TEXT BLOCK
● ● ● ● ● ● ●
MRD:01235058220518

Potential Energy Surface, Transition State and Minima

At the transition state of the reaction, the potential energy surface is at a maximum following increase in energy from from the reactants' energy, equal to the activation energy. At this ridge point, ∂V(ri)/∂ri=0 . There is a point where the potential energy graph direction changes direction to be orthogonal to the direction of the reactants, the point where the graph changes direction is at the transition state. Likewise, at a minimum in the potential energy surface ∂V(ri)/∂ri=0.

Jas213 (talk) 22:26, 28 May 2018 (BST)What about the second derivative?? You need it to differentiate between the two.

Position of the Transition State, rts

Figure 1 shows the plot of internuclear distance against time with the given parameters of r1= 0.74, r2= 2.30, p1= 0, p2= -2.7. The transition state is symmetrical, and occurs where the distances r1 = r2 = 0.908 Angstroms- at this internuclear distance, ∂V(ri)/∂ri=0 are satisfied. To locate the radii of the transition state, the momenta of AB and BC were set to zero in order to remove the tendency of the atoms to be carried by their momenta away from one another once reaching the transition state radii. The graph of internuclear distance vs. time, Figure 2, thereby shows a straight line of zero gradient, illustrating that the internuclear distance is not changing with time.

Dynamics and Minimum Energy Pathway, MEP

The minimum energy reaction pathway given by the system with infinitely slow molecular motion and zero moment of inertia. Oscillation due to vibrational energy is observed in the 'dynamics' plot, however in the MEP plot there is no observed vibrational oscillation. Figure 3 shows the internuclear distance vs. time MEP at a slight deviation of r1 from 0.908 at the transition state to 0.918. Momenta remained at zero and r2 remained at the radius for the transition state rts= 0.908.

With the radii r1 and r2 interchanged so that now r2= 0.918, r1= rts, the graph of internuclear distance vs. time shows an exchange in the trends for AB and BC. Conversely to before, now the distance between A and B decreases with time, but the distance between nuclei B and C increases with time.

Setting the initial radii values to the final values of the trajectory above, and reversing the momenta vectors shows

Jas213 (talk) 22:27, 28 May 2018 (BST)Units units units. An additional contour or surface plot would have illustrated this better. You don't see any vibrations in the MEP because the vibrational energy is set to zero at each step. A momentum vs time plot would have illustrated this further.
● ● ● ● ● ● ●
INSTRUCTIONS FOR THE TASK
Use the text on the potential energy surface and transition state to answer these short questions.
(a) At what value of r1 = r2, in Angstroms, does the transition state occur?
(b) Which plot shows oscillation due to vibrational energy, and which shows none?
(c) When r2 = 0.918 and r1 = rts, what happens over time to the distance between A and B and to the distance between nuclei B and C?

DATASET EXTRACT
● ● ● ● ● ● ●
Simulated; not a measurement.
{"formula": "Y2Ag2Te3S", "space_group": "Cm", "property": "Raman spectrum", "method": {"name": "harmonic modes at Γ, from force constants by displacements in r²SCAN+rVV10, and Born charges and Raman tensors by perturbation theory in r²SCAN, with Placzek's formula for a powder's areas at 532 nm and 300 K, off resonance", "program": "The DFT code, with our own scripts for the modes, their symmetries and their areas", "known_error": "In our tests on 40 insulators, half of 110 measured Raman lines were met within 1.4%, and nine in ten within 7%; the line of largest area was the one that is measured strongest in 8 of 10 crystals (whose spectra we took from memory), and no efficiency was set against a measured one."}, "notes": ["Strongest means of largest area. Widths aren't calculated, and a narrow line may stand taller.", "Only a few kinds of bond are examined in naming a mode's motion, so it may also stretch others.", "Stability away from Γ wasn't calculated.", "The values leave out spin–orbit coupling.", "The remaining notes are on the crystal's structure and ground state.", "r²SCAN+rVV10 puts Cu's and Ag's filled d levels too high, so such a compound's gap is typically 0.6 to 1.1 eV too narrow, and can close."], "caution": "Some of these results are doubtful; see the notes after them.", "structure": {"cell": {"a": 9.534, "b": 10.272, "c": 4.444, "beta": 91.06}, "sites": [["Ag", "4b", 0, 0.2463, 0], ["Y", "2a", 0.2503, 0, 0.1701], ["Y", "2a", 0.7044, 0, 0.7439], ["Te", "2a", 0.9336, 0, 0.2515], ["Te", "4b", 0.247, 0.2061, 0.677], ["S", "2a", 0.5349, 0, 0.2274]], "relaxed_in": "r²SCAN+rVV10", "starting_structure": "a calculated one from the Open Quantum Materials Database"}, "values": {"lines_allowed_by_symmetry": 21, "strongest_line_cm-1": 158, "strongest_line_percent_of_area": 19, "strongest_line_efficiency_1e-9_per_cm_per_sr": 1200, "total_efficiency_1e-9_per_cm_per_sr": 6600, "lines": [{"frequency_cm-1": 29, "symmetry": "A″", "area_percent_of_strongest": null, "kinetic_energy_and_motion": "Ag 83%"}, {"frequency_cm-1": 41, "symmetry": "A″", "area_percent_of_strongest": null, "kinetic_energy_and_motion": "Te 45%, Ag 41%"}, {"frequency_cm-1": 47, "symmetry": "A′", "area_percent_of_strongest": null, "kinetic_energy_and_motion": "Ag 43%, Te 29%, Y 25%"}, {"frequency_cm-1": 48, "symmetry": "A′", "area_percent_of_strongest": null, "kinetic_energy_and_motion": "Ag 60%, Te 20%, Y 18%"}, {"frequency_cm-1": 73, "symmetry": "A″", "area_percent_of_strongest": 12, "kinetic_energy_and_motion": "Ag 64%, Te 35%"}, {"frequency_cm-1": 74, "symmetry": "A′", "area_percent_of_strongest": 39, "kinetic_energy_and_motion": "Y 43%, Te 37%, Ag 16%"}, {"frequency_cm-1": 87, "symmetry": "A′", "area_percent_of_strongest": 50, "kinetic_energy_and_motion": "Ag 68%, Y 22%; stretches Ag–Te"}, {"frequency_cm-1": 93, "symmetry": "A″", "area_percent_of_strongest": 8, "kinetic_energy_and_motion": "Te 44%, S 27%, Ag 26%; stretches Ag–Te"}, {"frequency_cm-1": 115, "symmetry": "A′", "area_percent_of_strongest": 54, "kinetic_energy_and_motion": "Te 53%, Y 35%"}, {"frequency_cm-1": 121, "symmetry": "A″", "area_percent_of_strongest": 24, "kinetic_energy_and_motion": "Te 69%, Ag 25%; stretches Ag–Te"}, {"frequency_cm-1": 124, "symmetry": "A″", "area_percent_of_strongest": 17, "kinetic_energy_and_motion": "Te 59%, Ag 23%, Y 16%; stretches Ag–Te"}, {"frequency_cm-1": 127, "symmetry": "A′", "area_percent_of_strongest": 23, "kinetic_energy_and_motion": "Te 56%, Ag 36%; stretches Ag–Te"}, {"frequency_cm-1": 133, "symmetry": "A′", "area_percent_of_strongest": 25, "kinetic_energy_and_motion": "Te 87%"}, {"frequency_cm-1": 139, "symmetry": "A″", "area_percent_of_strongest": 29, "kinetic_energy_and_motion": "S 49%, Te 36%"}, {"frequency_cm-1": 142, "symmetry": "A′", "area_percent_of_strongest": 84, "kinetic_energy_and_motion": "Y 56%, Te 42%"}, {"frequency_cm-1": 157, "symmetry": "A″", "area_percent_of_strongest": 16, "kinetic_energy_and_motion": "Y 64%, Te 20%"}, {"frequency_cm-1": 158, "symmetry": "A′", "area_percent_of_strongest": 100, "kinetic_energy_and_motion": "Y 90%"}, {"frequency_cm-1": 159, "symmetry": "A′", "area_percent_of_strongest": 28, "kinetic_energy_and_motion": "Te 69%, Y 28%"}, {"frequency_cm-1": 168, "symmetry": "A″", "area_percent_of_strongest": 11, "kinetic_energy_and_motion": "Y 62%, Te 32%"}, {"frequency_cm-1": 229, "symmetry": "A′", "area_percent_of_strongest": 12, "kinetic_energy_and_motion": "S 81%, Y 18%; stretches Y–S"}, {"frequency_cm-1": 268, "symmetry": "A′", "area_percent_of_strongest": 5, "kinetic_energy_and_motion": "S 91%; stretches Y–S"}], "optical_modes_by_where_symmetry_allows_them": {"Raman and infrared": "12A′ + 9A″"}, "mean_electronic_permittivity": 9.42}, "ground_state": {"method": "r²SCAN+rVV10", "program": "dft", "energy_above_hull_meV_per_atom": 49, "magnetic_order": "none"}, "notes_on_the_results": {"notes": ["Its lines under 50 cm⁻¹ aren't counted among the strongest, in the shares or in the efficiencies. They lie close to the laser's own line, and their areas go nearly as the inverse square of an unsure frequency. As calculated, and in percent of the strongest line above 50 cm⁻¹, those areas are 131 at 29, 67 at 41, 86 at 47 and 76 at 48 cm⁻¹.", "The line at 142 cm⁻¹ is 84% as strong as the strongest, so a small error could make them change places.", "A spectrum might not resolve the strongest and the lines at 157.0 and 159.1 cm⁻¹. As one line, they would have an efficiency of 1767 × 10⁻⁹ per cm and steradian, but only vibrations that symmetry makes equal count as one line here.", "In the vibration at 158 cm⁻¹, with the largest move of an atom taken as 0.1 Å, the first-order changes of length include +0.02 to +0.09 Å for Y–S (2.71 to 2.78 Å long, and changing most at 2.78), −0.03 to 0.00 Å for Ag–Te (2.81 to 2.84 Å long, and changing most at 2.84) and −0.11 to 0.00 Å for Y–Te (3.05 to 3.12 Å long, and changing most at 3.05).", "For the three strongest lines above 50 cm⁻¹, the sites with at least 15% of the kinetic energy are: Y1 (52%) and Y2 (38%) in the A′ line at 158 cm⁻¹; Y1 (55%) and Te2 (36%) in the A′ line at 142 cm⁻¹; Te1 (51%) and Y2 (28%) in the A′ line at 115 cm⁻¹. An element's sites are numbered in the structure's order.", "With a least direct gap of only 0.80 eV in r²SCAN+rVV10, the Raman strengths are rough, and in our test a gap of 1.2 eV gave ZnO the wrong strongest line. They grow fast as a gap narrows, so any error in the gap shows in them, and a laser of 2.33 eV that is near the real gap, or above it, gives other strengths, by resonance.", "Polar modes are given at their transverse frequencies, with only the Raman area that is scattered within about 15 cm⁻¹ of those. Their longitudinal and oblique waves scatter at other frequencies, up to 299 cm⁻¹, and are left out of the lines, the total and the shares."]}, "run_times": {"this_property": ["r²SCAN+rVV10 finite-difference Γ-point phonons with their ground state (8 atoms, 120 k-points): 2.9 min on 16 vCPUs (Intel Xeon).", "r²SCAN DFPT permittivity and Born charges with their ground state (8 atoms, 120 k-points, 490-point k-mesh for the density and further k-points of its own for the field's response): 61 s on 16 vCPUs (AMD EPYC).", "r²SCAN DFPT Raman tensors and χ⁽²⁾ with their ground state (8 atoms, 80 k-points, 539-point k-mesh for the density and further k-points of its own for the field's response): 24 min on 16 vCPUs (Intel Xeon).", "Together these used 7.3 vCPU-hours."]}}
● ● ● ● ● ● ●
RESPONSE
(a) 0.908 Angstroms.
(b) The "dynamics" plot shows oscillation; the MEP plot shows none.
(c) The distance between A and B decreases with time, and the distance between nuclei B and C increases.